Last year, Canada opened up its borders to a record number of international students – over 100,000, to be exact.

According to the Government of Canada Department of Citizenship and Immigration, who issued a press release last week, this is the first time in Canadian history that a number this high has been reached.

The number of foreign students coming to Canada has increased by 60 per cent since 2004.

“It’s an interesting discovery that we’re looking at,” said Zach Dayler, the national director for the Canadian Alliance of Student Associations (CASA). “The government has hooked this idea of creating an international student study in the hopes that they will fill labour market shortages.”

Within the next five to ten years, there will be an estimated labour shortage within Canada as baby boomers near retirement. The country is also experiencing falling fertility rates.

“We need to look at what are the primary markets for Canada to invest in – marketing and resources to get people here,” added Dayler. “Obviously that connects to where Canada would like to grow economically.”

A report released by the Department of Foreign Affairs and International Trade Canada found that international students contributed more than $8 billion to the Canadian economy in 2010.

“International students are vital to the global experience offered on University campuses across Canada,” said Paul Davidson, president of the Association of Universities and Colleges in Canada (AUCC). “They enrich our institutions with their culture, languages and unique perspective, and have a positive economic impact on communities coast to coast.”

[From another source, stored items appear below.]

Calculated properties

surface-hydroxylated m-HfO₂(1̄11) (2.3 OH_t and 2.3 OH_br per nm²), surface Hf atom (bonded to 6 O, and to N of the adsorbate; 1.8 Å below the adsorbate-free surface's top heavy atom; one of 2 alike) beside the adsorbed product of the step O-Hf(C5H5)(NMe2)2* + O3 → O-Hf(NMe2)2(C5H5O3)* (earlier: HfCp(NMe2)3 binds at O-H and loses NMe2 as HNMe2), adsorbate coverage of 0.76 per nm²; r2SCAN ΔSCF on r2SCAN+rVV10 geometries (remark: its lab check passed, but had no case like this; the product may have lower forms; less sure for a transition metal in a compound); hafnium 4f7/2 core-electron binding energy shift (ΔCEBE) from the same level in the substrate: -0.02 eV; initial-state contribution to the Hf 4f7/2 core-level shift relative to the substrate peak: 0.00 eV; ΔBE_final(Hf 4f7/2) vs. substrate peak: -0.02 eV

First-principles data

PET-MAD-S 1.6 (machine-learned potential) predicts that hexagonal Al2Ag3In3 [P-6m2, hexagonal] has a formation energy of 0.10 eV per atom.
GGA-PBEsol predicts that rock-salt VC [Fm-3m, cubic] (-1% (001) biaxial strain) has a lowest optical phonon at the zone centre (negative if imaginary) of 560.0 cm⁻¹.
{"formula": "Ge2Si3", "sg": "C2/m", "case": "+2.4% biaxial strain in the (001) plane", "xc": "Tersoff (force field)", "E(ε) − E(0) [meV atom⁻¹]": 11.45, "average of the two in-plane principal stresses (tension taken as positive) [GPa]": 3.554}
{"formula": "SnGe2Si3N8", "sg": "C2, #5", "case": "-0.8% biaxial strain in the (001) plane", "xc": "DFT (r2SCAN)", "E(ε) − E(0) [meV atom⁻¹]": 2.164, "average of the two in-plane principal stresses (tension taken as positive) [GPa]": -3.846}
{"formula": "NbSn2SSe5", "case": "sheet, +1% biaxial strain in its plane", "xc": "PET-OMat-S (machine-learned potential)", "E(ε) − E(0) [meV atom⁻¹]": 1.627, "avg. in-plane σ2D (tension > 0) [N/m]": 0.604}
{"formula": "WMo7", "sg": "P2/m, #10", "case": "+2.4% biaxial strain in the (100) plane, other dimensions held", "xc": "EAM (force field)", "E(ε) − E(0) [meV atom⁻¹]": 33.24, "average of the two in-plane principal stresses (tension taken as positive) [GPa]": 13.35}
{"formula": "SnGeSb4Se8", "sg": "Cm", "case": "+3% biaxial strain in the (010) plane", "xc": "DFT (r2SCAN)", "E(ε) − E(0) [meV atom⁻¹]": 6.681, "average of the two in-plane principal stresses (tension taken as positive) [GPa]": 1.150}
{"formula": "CdI2-type hafnium disulfide", "case": "-1% biaxial strain in the (0001) plane", "xc": "PBE+D3(BJ)", "E(ε) − E(0) [meV atom⁻¹]": 2.510, "average of the two in-plane principal stresses (tension taken as positive) [GPa]": -1.780}
{"formula": "SnSiGe2", "sg": "P3m1", "case": "-1.5% uniaxial strain along [1-100]", "xc": "MACE-MPA-0 (machine-learned potential)", "E(ε) − E(0) [meV atom⁻¹]": 1.298, "uniaxial stress (tension positive) [GPa]": -1.101}
{"formula": "Os", "sg": "P63/mmc", "case": "+1% biaxial strain in the (11-20) plane", "xc": "SevenNet-l3i5 (machine-learned potential)", "E(ε) − E(0) [meV atom⁻¹]": 4.750, "average of the two in-plane principal stresses (tension taken as positive) [GPa]": 5.305}
{"formula": "Ti3W9Al4", "sg": "C2", "case": "+0.8% biaxial strain in the (001) plane", "xc": "EAM (force field)", "E(ε) − E(0) [meV atom⁻¹]": 3.101, "average of the two in-plane principal stresses (tension taken as positive) [GPa]": 3.589}
{"formula": "Rb2Sn2O3", "sg": "R-3m", "case": "+1% biaxial strain in the (0001) plane", "xc": "DFT (PBE)", "E(ε) − E(0) [meV atom⁻¹]": 1.153, "average of the two in-plane principal stresses (tension taken as positive) [GPa]": 0.885}
{"formula": "In6AsSb5", "sg": "P3m1, #156", "case": "+3% biaxial strain in the (0001) plane, other dimensions held", "xc": "PBEsol+D3(BJ)", "E(ε) − E(0) [meV atom⁻¹]": 19.99, "average of the two in-plane principal stresses (tension taken as positive) [GPa]": 2.991}
{"formula": "In4Te2SeS", "sg": "I-4m2, #119", "case": "+4.5% biaxial strain in the (001) plane", "xc": "DFT (PBEsol)", "remark": "doubtful", "E(ε) − E(0) [meV atom⁻¹]": 26.55}
{"formula": "Heusler TiFe2Sn", "sg": "Fm-3m, #225", "case": "+2.25% shear strain between [001] and [110]", "xc": "DFT (LDA)", "E(ε) − E(0) [meV atom⁻¹]": 2.440, "τ_shear [GPa]": 2.701}
{"formula": "Sn2Ge3Si3", "sg": "Cm, #8", "case": "-1.2% uniaxial strain along [100]", "xc": "PET-MAD-S 1.6 (machine-learned potential)", "E(ε) − E(0) [meV atom⁻¹]": 1.211, "uniaxial stress (tension positive) [GPa]": -1.331}
{"formula": "Cd5HgS3Te3", "sg": "P3m1, #156", "case": "-1% biaxial strain in the (11-20) plane", "xc": "DFT (PBE)", "E(ε) − E(0) [meV atom⁻¹]": 1.290, "average of the two in-plane principal stresses (tension taken as positive) [GPa]": -0.590}
{"formula": "MnP-type CrP", "sg": "Pnma", "case": "+0.75% biaxial strain in the (001) plane", "xc": "PET-OMat-S (machine-learned potential)", "E(ε) − E(0) [meV atom⁻¹]": 1.473, "average of the two in-plane principal stresses (tension taken as positive) [GPa]": 2.520}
{"formula": "K3BP2", "sg": "C2/c", "case": "(110) surface, 12.3 Å film", "xc": "DFT-PBEsol", "calculated energy band gap [eV]": 1.46}
{"formula": "HfV3In2C2", "sg": "P3m1", "case": "(11-20) surface, 7.6 Å film", "xc": "HISS", "E_vac − EF [eV]": 3.44}
{"formula": "ordered In0.875Al0.125Sb", "sg": "No. 38", "case": "neutral Sb vacancy (site 4 of 4), 32-atom cell, μi = μi(pure element)", "xc": "AM05", "remark": "doubtful: it includes the strain energy of another functional's geometry", "energy of formation [eV]": 2.75}
{"formula": "CsTiTe2", "sg": "C2/c", "xc": "DFT (r2SCAN)", "remark": "doubtful", "electron band mass [m₀]": 1.77}
{"formula": "CoNi2", "sg": "No. 15", "xc": "PBEsol+DMFT", "largest screened d-shell local moment in the paramagnetic phase [Bohr magnetons]": 1.219, "largest equal-time local magnetic moment of any d shell [Bohr magnetons]": 1.735, "mass enhancement m*/m": 2.732}
{"formula": "Co2HfSi2", "sg": "I4/mmm", "case": "Ga substituting for Si, 1 in 10", "xc": "MACE-MPA-0 (machine-learned potential)", "substitution energy E_sub [eV]": 1.20}
{"formula": "AsNbO4", "sg": "No. 7", "case": "neutral As-on-Nb antisite defect, 24-atom cell, μi = μi(pure element)", "xc": "DFT (LDA)", "remark": "doubtful: it includes the strain energy of another functional's geometry", "energy of formation [eV]": 6.39}
{"formula": "ordered In0.75Ga0.25Te0.25S0.75", "sg": "No. 6", "case": "neutral S-on-Te antisite defect, 32-site supercell", "xc": "r2SCANh", "calculated largest spacing between adjacent energy levels near the Fermi level [eV]": 2.042, "calculated HOMO-LUMO gap [eV]": 2.042}
{"formula": "Nb2MoRu", "sg": "No. 225", "case": "neutral Ru vacancy, 32-atom cell, μi = μi(pure element)", "xc": "OFR2", "remark": "doubtful: it includes the strain energy of another functional's geometry", "energy of formation [eV]": 3.06}
{"formula": "CaPdO3", "sg": "No. 182", "case": "Na incorporated on the Ca sublattice, substituted fraction x = 1/6", "xc": "DFT-PBEsol", "remark": "doubtful", "net magnetic moment of the simulation cell (spin only) [Bohr magnetons]": 0.006, "maximum site-projected spin moment [Bohr magnetons]": 0.000}
{"formula": "LaUAs2", "sg": "No. 123", "xc": "DFT-PBEsol", "remark": "without LO-TO splitting", "highest Γ-point phonon frequency [cm-1]": 215}
{"formula": "wurtz-stannite Ag2CdGeS4", "case": "Ga incorporated on the Ag sublattice, substituted fraction x = 1/8", "xc": "BEEF-vdW", "calculated largest spacing between adjacent energy levels near the Fermi level [eV]": 0.927, "calculated HOMO-LUMO gap [eV]": 0.927, "experiment": "undoped Ag2CdGeS4 (orthorhombic): band gap = 2.32 eV"}
{"formula": "BaAg2BiAs", "sg": "P4/nmm", "case": "Rb substituting for Ba, 1 in 8", "xc": "rev-vdW-DF2", "remark": "doubtful", "substitution energy E_sub [eV]": 1.63}
{"formula": "AlBNP (11-20)", "sg": "No. 156", "case": "film 6.3 angstroms in thickness", "xc": "DFT (LDA)", "E_vac − E_CBM [eV]": 3.59}
{"formula": "La2Zn2In (1 0 0)", "sg": "No. 127", "case": "film 7.2 angstroms in thickness", "xc": "N12", "E_vac − EF [eV]": 2.32}
{"formula": "BaMg3", "sg": "No. 225", "xc": "DFT (LDA)", "density of states N(E) averaged over approximately EF ± 0.2 eV [states/eV per atom]": 0.816}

Si3Ge2 (R-3m, no. 166) by optB88-vdW => volume 18.3 Å³/atom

Formula, Method, Result
LuMg(111)/CoPt(101), r2SCAN+rVV10, work of separation W_sep 4.07 J m-2; shortest interfacial contact distance 2.63 Å; contact potential difference (CPD) -2.10 eV
GaAs(110)/NaInSe2(10-14), r2SCAN+rVV10, work of separation W_sep 0.527 J m-2; shortest interfacial contact distance 2.61 Å; interface dipole potential step ΔV 1.16 eV
GaAs0.6875P0.3125–In0.1875Al0.8125As0.25P0.75 heterointerface on GaAs(001), HSE06 with spin–orbit coupling, conduction band lineup (In0.1875Al0.8125As0.25P0.75 measured from GaAs0.6875P0.3125) -0.232 eV; valence band lineup (GaAs0.6875P0.3125 measured from In0.1875Al0.8125As0.25P0.75) 0.673 eV; calculated band gap Eg of GaAs0.6875P0.3125 1.55 eV; calculated band gap Eg of In0.1875Al0.8125As0.25P0.75 1.99 eV
cubic ZnS(110)/SnO2(100), r2SCAN+rVV10, work of separation W_sep 0.388 J m-2; shortest interfacial contact distance 2.03 Å; interface dipole potential step ΔV -0.374 eV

Calculated properties

compound & symmetry & system & method & remark & result & experimental value \\
\hline
Ge₃SbTe₅Tl & R3m & - & HSE06 hybrid DFT & - & calculated least direct gap 0.89 eV; calculated band gap with spin-orbit coupling 0.36 eV; density 6.57 g/cm³; energy above competing phases 29 meV/atom & - \\
MgS₅Zn₄ & Cmc2₁ & - & r2SCAN meta-GGA & - & volume 20.2 Å³ per atom & - \\
Dy₅Ge₂In (001) & I4/mcm & - & RPBE & on (001), with the saddle 2.82 eV below the gas & barrier to splitting gaseous CO2 in RPBE 0.00 eV & - \\
Ag₈Ga₇InS₈Te₈ & P1 & - & HSEsol & - & formation energy -0.47 eV per atom & - \\
elpasolite Cs₂F₆GaK & - & - & r²SCAN+rVV10 & - & density 4.60 g/cm³; energy above competing phases -42 meV/atom; cohesive energy 4.23 eV/atom & - \\
LiH₅C₃O₄ & P2₁/c & - & HSE06 hybrid DFT & - & calculated least direct gap 6.90 eV & - \\
Cd₃HgSe₄ & P4̄m2 & - & DFT (PBEsol) & - & calculated least direct gap 0.07 eV & - \\
Al₂MgS₄ (100) & Fd3̄m & - & r2SCAN meta-GGA & - & surface energy 0.52 J/m² & - \\
HgMgP₄Sn₂ & I4̄ & face: (1 1 0) & a search for surface states (r²SCAN+rVV10) & - & calculated part of the gap that surface states fill 0.05 eV; calculated reach of filled surface states into the gap 0.01 eV; calculated reach of empty surface states into the gap 0.04 eV & - \\
CoO₆Sb₂ & P3̄1m & - & r²SCAN+U & - & volume 11.6 Å³ per atom & CoO6Sb2 (P42/mnm): volume 11.14 Å³/atom (diffraction) \\
BaIn & Pm3̄m & - & r2SCAN meta-GGA & - & shear modulus 17 GPa; Young's modulus 40 GPa & - \\
B₂LuOs & Pnma & - & r2SCAN meta-GGA & - & mean surface energy of the equilibrium shape 2.38 J/m²; share of the equilibrium shape on its main form of face 21 %; flatness of the equilibrium shape 1.16; elongation of the equilibrium shape 1.02; sphericity of the equilibrium shape 0.96; formation energy of a 5 nm particle -0.465 eV per atom & - \\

Some Canadian Universities have already established reputable international exchange programs.

However, with the rise of foreign students coming to Canada, some tensions may exist between domestic and international student populations due to job competition.

“As a Canadian, I might suspect that we need to invest in more resources for our own domestic or Aboriginal populations,” Dayler explained. “Because we have the skills here to find people to do these jobs, why are we bringing in people from the outside to fill those positions?”

The government of Canada has established that immigration does not determine nor affect admissions at Canadian universities and colleges. Each school decides how many domestic and international students they accept each year.

However, with regard to the future job market, the government of Canada has expressed their priorities in employment stability, economic growth and long-term prosperity.

Paul Northcott of Citizenship and Immigration Canada said, in an email, that in order to compete and prosper in a global, knowledge-based world, Canada needs innovators with “an international outlook, as well as requisite skills and experience.”

He also said that international students are a “potential source of skilled labour.”

“Their experience in Canada makes them ideal immigrants because they have obtained Canadian credentials, are comfortable in our languages and often have Canadian work experience,” he added.

However, domestic Canadians need to know that job competitiveness will depend on the market they choose to enter.

“Competition is important to a certain degree,” Dayler explained. “We shouldn’t expect to graduate and get a job. We should expect to graduate and form our investment with the skills we gained … to go out and get a job.”

With that, a large return on investing in international students will be the cultural mixing, exchanging of ideas and integration of new philosophies.

Bringing in volumes of international students is “really embracing this idea that we’re not alone in student education,” said Dayler. “It will be interesting to see how we grow as a country.”